WHAT THE TASK ASKS = Retype, word for word, every line from the one holding "atom 2.692 % |" through the one holding "fault energy per unit area: 40.8 mJ/m²" in the entries below, both included, and only those lines.

===== DATA EXCERPTS

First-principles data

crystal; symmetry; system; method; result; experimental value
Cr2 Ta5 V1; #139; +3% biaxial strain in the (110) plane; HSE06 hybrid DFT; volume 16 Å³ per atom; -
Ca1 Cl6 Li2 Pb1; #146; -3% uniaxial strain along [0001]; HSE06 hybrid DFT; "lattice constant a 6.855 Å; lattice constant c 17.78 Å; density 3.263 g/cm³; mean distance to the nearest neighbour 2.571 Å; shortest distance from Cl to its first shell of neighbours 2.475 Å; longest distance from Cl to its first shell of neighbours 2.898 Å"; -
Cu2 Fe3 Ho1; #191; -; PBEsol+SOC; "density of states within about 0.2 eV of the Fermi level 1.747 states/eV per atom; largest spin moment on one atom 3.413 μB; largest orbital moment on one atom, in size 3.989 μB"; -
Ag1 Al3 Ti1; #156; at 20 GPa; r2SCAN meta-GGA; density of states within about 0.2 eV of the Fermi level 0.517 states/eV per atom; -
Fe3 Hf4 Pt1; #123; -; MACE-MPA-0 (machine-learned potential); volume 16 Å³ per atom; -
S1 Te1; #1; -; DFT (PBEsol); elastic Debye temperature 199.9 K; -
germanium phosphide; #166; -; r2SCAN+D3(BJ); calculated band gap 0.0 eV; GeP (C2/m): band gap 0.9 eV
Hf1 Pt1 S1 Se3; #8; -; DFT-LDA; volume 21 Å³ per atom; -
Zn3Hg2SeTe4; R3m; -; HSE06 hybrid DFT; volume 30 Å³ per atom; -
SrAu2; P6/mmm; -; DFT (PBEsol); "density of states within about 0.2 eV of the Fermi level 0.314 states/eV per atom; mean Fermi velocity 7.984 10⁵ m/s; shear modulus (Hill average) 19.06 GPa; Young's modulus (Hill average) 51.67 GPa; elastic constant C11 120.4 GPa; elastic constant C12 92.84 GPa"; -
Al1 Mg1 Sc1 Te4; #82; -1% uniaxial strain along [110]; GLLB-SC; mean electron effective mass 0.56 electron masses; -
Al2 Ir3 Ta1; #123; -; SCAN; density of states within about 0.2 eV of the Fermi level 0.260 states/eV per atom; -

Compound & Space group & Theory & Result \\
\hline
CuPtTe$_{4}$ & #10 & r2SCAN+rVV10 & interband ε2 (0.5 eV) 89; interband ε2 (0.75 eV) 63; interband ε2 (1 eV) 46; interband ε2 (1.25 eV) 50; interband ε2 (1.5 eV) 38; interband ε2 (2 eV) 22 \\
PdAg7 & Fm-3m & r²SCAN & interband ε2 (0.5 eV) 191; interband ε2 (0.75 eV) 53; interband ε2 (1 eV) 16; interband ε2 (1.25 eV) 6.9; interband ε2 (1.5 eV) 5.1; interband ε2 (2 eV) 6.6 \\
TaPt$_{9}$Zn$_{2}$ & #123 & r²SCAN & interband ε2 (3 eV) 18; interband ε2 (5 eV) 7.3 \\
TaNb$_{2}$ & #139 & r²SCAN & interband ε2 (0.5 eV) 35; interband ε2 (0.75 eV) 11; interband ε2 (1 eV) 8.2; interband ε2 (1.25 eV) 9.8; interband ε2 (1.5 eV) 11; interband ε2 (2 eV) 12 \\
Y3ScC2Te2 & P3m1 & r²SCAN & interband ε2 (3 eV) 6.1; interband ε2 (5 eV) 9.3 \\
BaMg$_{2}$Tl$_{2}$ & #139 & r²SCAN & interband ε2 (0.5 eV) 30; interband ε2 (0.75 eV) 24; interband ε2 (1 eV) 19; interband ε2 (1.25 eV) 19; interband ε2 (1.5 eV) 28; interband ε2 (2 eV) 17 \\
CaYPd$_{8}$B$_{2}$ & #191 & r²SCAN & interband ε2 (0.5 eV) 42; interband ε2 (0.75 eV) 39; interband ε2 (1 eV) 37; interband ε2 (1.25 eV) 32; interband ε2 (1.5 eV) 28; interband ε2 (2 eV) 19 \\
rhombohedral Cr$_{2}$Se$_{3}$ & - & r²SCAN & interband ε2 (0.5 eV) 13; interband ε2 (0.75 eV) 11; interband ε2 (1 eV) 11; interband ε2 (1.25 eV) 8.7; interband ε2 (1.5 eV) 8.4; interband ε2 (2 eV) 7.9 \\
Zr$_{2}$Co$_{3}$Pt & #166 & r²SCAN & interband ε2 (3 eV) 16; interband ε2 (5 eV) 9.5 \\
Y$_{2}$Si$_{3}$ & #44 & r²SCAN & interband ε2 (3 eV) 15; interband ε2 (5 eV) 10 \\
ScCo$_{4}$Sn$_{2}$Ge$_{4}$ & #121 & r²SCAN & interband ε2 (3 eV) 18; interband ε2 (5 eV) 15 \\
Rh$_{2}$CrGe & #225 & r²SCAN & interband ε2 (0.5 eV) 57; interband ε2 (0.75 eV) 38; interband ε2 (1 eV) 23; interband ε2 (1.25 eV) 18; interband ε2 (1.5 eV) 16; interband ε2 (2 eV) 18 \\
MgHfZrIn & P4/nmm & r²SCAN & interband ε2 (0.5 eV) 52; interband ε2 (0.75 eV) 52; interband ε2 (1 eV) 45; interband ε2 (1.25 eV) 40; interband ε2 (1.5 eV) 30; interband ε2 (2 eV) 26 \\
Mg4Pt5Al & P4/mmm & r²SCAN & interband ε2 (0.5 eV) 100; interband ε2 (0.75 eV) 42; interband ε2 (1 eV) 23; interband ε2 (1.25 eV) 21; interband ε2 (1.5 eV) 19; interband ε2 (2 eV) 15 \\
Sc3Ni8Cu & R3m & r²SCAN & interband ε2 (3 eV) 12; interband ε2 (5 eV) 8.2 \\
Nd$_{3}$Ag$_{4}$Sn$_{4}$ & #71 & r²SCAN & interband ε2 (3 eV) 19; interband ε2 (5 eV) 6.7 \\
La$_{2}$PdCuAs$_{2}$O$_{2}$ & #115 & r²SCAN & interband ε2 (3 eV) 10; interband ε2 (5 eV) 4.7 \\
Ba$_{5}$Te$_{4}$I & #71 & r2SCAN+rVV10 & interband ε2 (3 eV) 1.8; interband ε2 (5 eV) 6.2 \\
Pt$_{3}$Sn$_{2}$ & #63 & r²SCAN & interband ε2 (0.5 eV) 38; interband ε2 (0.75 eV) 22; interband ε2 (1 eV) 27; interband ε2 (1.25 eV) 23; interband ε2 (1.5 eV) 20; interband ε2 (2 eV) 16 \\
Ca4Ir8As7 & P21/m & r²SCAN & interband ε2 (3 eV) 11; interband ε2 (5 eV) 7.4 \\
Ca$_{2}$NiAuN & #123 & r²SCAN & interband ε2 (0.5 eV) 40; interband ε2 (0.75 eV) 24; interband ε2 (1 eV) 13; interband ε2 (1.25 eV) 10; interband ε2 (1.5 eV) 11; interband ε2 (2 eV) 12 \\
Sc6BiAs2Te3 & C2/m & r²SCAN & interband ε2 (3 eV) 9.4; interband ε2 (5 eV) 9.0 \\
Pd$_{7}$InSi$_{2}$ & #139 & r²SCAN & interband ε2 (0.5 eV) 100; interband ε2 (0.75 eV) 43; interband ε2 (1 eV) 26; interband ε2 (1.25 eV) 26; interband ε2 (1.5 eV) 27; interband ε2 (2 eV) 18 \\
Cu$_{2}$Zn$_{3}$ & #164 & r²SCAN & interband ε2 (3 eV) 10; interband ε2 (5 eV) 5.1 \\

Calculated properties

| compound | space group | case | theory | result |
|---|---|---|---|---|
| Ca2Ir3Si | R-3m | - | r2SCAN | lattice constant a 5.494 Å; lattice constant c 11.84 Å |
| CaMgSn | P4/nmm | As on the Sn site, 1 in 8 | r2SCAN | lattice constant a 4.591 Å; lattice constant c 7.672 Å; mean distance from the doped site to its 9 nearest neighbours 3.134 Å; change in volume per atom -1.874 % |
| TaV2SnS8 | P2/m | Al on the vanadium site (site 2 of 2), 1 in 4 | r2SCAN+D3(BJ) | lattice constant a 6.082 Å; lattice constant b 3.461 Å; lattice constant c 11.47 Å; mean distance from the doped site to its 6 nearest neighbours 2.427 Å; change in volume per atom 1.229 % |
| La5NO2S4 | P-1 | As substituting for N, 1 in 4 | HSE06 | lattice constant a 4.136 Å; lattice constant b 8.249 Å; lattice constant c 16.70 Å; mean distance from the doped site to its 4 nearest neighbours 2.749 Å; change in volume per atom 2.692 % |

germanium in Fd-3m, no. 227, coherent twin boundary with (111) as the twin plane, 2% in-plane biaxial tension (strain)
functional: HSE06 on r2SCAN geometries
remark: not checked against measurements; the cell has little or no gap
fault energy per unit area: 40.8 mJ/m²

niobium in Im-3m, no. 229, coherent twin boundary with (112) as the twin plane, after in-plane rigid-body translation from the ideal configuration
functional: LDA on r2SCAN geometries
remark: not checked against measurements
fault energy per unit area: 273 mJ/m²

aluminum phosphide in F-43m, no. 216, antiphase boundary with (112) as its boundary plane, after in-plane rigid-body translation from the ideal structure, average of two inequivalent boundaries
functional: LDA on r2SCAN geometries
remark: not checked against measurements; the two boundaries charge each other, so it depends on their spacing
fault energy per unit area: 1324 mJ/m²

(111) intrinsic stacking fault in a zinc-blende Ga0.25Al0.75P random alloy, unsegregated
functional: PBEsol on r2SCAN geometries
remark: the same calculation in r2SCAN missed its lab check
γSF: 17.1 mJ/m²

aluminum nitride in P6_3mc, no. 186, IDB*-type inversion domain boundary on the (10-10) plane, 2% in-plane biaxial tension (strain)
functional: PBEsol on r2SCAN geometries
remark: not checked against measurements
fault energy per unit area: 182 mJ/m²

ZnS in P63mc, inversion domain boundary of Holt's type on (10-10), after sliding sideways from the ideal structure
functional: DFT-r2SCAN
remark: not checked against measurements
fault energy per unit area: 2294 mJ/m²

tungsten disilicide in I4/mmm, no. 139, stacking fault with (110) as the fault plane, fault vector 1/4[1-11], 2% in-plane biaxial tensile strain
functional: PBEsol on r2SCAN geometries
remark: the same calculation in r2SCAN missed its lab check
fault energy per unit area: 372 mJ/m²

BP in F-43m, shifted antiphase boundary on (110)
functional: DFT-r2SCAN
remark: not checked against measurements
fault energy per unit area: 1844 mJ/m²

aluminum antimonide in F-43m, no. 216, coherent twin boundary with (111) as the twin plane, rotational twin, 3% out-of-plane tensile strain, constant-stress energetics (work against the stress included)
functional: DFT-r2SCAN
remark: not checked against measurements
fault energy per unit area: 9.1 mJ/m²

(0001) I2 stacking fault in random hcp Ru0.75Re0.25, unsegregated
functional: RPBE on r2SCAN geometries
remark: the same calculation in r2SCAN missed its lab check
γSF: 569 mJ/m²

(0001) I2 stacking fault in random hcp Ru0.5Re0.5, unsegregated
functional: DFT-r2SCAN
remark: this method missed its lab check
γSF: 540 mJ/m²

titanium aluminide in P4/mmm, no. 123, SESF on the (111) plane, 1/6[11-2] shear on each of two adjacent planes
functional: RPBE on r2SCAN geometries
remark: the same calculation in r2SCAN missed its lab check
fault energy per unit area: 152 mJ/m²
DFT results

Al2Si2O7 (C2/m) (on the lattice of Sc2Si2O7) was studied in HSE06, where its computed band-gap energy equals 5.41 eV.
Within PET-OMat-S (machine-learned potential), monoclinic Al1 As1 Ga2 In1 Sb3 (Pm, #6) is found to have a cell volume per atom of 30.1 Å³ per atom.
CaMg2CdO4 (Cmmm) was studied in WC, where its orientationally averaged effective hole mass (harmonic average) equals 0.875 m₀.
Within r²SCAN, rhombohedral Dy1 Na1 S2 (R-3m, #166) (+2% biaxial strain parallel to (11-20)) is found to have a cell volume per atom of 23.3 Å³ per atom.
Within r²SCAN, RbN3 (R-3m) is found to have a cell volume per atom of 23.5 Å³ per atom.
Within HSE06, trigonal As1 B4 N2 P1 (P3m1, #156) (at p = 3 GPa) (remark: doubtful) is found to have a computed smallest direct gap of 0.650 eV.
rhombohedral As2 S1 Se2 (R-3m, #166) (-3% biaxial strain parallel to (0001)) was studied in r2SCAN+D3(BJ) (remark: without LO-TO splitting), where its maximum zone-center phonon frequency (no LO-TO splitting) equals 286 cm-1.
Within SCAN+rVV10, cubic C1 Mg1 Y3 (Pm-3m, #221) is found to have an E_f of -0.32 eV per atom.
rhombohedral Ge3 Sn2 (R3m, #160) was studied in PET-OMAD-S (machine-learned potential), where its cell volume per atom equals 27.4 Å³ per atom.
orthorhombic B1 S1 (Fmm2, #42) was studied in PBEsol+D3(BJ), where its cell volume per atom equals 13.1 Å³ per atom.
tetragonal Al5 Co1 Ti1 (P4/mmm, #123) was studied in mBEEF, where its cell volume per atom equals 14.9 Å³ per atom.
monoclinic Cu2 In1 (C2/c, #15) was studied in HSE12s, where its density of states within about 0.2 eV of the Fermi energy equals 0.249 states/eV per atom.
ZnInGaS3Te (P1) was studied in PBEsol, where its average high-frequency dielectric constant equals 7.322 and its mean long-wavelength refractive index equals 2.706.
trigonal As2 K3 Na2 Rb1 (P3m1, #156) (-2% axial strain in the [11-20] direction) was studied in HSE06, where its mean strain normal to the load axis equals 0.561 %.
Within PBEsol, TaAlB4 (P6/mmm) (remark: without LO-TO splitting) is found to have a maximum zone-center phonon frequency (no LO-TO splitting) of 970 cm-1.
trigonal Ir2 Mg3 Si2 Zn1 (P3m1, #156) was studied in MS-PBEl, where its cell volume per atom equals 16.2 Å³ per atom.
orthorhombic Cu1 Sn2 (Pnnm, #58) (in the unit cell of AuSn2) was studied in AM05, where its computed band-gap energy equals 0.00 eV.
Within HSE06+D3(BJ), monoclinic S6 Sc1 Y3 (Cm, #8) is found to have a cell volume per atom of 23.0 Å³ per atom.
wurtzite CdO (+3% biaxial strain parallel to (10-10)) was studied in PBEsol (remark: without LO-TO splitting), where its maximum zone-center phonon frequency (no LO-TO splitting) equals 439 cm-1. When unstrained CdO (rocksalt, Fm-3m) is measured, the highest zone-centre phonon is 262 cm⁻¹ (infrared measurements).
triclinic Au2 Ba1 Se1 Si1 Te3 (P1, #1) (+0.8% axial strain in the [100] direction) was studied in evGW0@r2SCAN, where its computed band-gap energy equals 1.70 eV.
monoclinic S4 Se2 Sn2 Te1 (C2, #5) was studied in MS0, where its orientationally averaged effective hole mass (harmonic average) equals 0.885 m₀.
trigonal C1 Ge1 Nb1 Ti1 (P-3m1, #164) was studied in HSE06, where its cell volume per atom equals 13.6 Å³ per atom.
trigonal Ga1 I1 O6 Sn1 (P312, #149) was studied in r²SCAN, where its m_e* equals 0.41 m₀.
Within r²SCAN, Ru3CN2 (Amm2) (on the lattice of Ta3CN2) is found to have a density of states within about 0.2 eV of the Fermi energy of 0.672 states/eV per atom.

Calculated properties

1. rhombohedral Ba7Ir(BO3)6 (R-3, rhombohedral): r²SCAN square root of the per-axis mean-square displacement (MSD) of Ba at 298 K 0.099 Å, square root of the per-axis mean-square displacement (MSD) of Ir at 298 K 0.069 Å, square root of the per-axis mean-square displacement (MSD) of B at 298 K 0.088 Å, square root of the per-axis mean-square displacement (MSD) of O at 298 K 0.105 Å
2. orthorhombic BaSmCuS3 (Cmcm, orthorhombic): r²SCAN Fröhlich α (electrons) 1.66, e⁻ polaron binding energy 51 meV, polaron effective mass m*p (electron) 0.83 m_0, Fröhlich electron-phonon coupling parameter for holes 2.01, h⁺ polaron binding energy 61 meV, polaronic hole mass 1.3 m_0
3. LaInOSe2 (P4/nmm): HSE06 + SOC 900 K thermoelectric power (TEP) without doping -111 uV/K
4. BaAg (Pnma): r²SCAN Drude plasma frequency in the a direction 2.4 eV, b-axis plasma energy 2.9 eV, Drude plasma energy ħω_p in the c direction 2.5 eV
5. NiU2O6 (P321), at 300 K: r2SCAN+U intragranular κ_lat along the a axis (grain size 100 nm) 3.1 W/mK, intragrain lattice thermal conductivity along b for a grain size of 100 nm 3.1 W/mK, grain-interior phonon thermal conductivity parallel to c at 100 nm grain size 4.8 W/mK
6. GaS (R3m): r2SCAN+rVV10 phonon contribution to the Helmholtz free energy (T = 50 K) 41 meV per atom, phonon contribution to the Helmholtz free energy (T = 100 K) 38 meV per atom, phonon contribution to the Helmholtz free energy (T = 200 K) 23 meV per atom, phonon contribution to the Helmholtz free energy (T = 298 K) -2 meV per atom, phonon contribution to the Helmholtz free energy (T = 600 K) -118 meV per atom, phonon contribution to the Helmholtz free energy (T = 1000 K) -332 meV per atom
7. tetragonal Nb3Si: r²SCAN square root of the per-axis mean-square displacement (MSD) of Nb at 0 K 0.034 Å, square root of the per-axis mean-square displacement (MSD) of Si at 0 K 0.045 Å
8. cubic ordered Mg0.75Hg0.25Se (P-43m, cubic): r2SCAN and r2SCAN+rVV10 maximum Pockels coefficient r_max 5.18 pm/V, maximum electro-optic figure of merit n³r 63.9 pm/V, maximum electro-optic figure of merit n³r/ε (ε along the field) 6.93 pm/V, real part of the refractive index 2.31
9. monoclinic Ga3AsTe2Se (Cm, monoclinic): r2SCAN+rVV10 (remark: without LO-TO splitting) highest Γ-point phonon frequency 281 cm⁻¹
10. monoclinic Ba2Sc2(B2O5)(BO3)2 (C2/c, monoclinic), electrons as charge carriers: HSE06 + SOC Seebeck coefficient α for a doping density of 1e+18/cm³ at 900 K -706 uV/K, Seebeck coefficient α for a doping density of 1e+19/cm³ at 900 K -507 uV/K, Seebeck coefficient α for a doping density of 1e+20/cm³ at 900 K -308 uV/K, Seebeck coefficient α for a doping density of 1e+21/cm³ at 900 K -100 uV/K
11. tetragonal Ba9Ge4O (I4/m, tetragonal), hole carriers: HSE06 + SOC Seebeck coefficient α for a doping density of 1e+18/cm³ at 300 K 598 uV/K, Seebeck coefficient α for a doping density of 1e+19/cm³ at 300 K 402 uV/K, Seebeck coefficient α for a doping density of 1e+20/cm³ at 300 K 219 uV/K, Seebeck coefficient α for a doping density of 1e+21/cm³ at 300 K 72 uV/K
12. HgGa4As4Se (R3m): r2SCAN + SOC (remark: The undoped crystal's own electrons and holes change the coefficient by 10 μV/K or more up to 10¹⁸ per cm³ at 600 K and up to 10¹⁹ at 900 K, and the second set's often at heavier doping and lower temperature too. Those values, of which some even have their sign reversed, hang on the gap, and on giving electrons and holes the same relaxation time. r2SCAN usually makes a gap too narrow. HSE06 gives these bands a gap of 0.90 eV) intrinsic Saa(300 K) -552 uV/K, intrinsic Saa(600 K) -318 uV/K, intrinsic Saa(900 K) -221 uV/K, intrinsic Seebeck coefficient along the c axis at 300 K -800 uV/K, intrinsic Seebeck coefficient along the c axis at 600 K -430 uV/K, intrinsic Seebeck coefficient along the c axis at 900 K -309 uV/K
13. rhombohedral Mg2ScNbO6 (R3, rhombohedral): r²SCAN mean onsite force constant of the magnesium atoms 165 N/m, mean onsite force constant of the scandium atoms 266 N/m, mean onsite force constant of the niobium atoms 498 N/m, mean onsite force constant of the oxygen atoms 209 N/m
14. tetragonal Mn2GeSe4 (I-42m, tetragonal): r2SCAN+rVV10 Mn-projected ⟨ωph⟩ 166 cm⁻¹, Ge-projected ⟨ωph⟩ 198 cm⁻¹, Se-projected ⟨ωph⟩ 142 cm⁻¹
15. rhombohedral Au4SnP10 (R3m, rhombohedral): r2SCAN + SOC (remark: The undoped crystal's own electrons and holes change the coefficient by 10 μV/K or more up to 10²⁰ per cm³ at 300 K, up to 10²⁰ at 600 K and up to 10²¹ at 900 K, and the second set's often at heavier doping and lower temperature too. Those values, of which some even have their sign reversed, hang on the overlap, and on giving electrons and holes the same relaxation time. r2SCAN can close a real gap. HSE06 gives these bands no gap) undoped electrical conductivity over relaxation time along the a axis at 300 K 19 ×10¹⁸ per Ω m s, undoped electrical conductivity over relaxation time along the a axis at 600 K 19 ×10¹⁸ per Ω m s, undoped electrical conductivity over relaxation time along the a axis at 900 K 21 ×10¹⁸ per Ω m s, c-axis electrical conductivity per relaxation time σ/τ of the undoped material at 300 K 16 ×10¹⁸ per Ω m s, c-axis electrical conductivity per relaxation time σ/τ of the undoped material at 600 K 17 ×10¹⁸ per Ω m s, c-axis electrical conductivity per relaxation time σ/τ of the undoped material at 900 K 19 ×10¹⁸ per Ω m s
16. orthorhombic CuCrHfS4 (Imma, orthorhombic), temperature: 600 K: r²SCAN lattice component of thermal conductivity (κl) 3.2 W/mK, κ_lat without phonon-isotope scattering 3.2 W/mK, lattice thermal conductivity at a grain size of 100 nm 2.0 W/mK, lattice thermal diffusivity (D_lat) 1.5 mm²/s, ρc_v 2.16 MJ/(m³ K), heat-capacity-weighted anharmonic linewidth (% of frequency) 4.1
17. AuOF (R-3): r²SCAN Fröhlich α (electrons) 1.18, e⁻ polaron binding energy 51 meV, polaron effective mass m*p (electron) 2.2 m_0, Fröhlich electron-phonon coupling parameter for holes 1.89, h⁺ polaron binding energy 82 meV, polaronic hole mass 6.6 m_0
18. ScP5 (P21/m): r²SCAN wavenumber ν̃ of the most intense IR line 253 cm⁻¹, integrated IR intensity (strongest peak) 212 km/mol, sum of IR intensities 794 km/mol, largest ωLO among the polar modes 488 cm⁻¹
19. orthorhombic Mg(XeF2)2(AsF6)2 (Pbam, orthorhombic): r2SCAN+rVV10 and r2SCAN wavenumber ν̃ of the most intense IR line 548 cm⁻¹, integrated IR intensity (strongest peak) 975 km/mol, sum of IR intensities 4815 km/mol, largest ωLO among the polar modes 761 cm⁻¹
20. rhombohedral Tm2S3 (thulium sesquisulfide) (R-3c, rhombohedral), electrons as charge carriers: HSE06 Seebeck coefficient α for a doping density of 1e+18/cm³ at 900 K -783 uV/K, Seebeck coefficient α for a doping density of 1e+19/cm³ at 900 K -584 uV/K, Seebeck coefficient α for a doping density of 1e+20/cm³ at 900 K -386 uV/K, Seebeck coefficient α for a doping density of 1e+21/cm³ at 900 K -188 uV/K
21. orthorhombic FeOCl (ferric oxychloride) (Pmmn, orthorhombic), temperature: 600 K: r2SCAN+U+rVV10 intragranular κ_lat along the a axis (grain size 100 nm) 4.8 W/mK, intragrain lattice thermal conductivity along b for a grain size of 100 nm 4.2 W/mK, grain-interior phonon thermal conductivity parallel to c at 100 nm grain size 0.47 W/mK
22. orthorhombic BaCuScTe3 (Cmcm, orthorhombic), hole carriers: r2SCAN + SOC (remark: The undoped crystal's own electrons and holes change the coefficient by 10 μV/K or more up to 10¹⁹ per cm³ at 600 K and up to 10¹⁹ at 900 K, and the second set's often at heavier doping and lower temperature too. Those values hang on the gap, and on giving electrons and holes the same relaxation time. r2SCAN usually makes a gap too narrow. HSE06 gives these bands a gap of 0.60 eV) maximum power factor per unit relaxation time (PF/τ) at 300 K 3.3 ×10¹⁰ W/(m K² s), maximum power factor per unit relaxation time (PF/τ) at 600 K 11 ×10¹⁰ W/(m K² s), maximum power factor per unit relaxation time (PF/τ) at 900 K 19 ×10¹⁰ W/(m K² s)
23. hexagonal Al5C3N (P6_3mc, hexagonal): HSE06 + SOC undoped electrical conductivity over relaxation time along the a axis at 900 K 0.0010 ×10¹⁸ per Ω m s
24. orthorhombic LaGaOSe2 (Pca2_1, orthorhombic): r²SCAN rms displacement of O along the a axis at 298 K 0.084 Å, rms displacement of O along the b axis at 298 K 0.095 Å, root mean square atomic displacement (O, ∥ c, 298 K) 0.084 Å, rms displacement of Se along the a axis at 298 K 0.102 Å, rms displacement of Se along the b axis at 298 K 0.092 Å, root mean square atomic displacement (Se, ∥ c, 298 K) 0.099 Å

==========

EXERCISE SOLUTION =
| La5NO2S4 | P-1 | As substituting for N, 1 in 4 | HSE06 | lattice constant a 4.136 Å; lattice constant b 8.249 Å; lattice constant c 16.70 Å; mean distance from the doped site to its 4 nearest neighbours 2.749 Å; change in volume per atom 2.692 % |

germanium in Fd-3m, no. 227, coherent twin boundary with (111) as the twin plane, 2% in-plane biaxial tension (strain)
functional: HSE06 on r2SCAN geometries
remark: not checked against measurements; the cell has little or no gap
fault energy per unit area: 40.8 mJ/m²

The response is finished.